#### [EXERCISE DETAILS]
Among the entries below, one stretch runs from the line that contains "Al 3.066 0.696 17.591" through the line that contains "Al 1.736 4.296 9.322". Repeat that stretch exactly, ends included, and only that.

#### [AVAILABLE DATA]
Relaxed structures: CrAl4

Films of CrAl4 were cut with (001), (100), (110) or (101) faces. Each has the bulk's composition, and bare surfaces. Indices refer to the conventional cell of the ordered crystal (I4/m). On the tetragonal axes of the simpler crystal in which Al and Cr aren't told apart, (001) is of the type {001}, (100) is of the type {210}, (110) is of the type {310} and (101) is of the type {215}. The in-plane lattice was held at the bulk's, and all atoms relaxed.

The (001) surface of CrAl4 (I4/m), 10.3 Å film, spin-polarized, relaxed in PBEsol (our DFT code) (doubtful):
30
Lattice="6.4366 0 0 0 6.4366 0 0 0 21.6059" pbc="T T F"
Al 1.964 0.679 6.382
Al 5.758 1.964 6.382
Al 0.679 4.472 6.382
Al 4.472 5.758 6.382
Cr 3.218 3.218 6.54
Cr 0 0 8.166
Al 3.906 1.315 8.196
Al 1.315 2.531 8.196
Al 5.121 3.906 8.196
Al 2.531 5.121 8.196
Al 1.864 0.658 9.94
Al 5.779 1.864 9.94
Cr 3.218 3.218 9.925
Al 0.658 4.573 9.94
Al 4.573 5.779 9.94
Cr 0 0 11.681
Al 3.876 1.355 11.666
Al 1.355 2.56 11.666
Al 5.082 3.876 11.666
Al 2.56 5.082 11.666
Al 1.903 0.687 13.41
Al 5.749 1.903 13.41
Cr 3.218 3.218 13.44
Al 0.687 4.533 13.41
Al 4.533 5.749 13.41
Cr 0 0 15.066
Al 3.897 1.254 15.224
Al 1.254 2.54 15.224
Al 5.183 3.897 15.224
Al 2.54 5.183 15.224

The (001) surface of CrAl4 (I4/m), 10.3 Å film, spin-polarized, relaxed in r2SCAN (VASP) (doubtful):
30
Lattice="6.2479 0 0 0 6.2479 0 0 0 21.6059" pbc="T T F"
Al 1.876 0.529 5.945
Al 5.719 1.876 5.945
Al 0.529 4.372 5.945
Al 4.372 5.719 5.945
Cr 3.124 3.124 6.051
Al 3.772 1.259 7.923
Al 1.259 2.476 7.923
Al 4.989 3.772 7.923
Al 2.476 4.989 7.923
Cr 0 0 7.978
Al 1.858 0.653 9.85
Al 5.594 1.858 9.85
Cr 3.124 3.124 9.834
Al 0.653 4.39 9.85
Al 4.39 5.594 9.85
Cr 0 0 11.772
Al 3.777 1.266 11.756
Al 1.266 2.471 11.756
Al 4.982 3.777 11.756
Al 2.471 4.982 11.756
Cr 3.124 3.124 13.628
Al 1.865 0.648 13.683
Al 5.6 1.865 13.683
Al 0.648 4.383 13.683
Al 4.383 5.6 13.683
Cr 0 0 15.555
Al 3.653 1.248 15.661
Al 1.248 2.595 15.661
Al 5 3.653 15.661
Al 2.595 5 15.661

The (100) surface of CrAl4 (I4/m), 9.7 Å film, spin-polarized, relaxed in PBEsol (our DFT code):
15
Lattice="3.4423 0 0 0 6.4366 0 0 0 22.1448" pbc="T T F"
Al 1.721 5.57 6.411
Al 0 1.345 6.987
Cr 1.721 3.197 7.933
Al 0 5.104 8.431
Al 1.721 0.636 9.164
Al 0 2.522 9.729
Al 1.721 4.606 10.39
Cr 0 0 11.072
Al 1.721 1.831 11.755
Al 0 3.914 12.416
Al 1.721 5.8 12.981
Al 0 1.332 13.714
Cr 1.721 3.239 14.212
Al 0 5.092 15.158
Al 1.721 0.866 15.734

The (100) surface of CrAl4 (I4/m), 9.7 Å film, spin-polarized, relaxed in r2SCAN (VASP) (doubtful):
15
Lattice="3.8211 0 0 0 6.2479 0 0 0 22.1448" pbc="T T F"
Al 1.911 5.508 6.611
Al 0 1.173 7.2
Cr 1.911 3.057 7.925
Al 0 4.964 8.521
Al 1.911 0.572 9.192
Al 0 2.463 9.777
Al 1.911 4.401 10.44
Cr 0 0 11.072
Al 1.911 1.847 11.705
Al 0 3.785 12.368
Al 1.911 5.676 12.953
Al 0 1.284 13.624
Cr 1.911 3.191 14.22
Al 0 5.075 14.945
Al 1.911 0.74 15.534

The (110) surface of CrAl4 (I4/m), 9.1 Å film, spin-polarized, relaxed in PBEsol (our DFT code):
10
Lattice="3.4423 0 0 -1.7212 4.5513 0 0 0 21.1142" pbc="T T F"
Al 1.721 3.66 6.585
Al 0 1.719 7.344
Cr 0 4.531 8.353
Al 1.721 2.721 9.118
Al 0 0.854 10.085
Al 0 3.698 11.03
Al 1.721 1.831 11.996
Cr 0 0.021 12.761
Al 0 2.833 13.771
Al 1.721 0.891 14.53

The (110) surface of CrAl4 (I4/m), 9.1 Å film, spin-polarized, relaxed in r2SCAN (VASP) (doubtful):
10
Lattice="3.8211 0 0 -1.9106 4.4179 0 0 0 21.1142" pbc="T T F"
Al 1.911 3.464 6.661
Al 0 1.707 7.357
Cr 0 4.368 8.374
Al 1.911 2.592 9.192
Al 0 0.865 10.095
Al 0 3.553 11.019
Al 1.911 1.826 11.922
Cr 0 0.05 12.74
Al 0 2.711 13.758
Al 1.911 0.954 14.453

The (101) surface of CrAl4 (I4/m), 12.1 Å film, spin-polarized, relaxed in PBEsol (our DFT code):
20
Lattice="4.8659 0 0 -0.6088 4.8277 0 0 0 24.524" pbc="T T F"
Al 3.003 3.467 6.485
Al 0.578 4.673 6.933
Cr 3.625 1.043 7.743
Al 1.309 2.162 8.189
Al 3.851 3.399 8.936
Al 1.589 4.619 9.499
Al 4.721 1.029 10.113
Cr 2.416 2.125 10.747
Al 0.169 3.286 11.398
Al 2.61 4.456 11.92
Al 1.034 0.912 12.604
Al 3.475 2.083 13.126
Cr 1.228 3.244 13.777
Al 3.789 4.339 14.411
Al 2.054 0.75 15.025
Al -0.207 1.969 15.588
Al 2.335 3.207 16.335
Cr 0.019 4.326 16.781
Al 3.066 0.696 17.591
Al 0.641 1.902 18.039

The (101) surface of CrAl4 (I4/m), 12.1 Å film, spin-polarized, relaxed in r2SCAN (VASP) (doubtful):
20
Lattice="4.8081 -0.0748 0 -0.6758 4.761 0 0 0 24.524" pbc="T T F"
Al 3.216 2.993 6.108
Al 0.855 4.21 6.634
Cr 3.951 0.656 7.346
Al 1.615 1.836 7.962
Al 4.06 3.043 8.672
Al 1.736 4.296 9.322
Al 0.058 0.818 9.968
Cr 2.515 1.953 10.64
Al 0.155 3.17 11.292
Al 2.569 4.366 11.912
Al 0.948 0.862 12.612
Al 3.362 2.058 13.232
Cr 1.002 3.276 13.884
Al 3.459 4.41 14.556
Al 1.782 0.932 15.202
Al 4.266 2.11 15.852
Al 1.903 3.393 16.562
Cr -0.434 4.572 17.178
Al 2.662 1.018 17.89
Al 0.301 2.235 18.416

#### [WRITTEN RESPONSE]
Al 3.066 0.696 17.591
Al 0.641 1.902 18.039

The (101) surface of CrAl4 (I4/m), 12.1 Å film, spin-polarized, relaxed in r2SCAN (VASP) (doubtful):
20
Lattice="4.8081 -0.0748 0 -0.6758 4.761 0 0 0 24.524" pbc="T T F"
Al 3.216 2.993 6.108
Al 0.855 4.21 6.634
Cr 3.951 0.656 7.346
Al 1.615 1.836 7.962
Al 4.06 3.043 8.672
Al 1.736 4.296 9.322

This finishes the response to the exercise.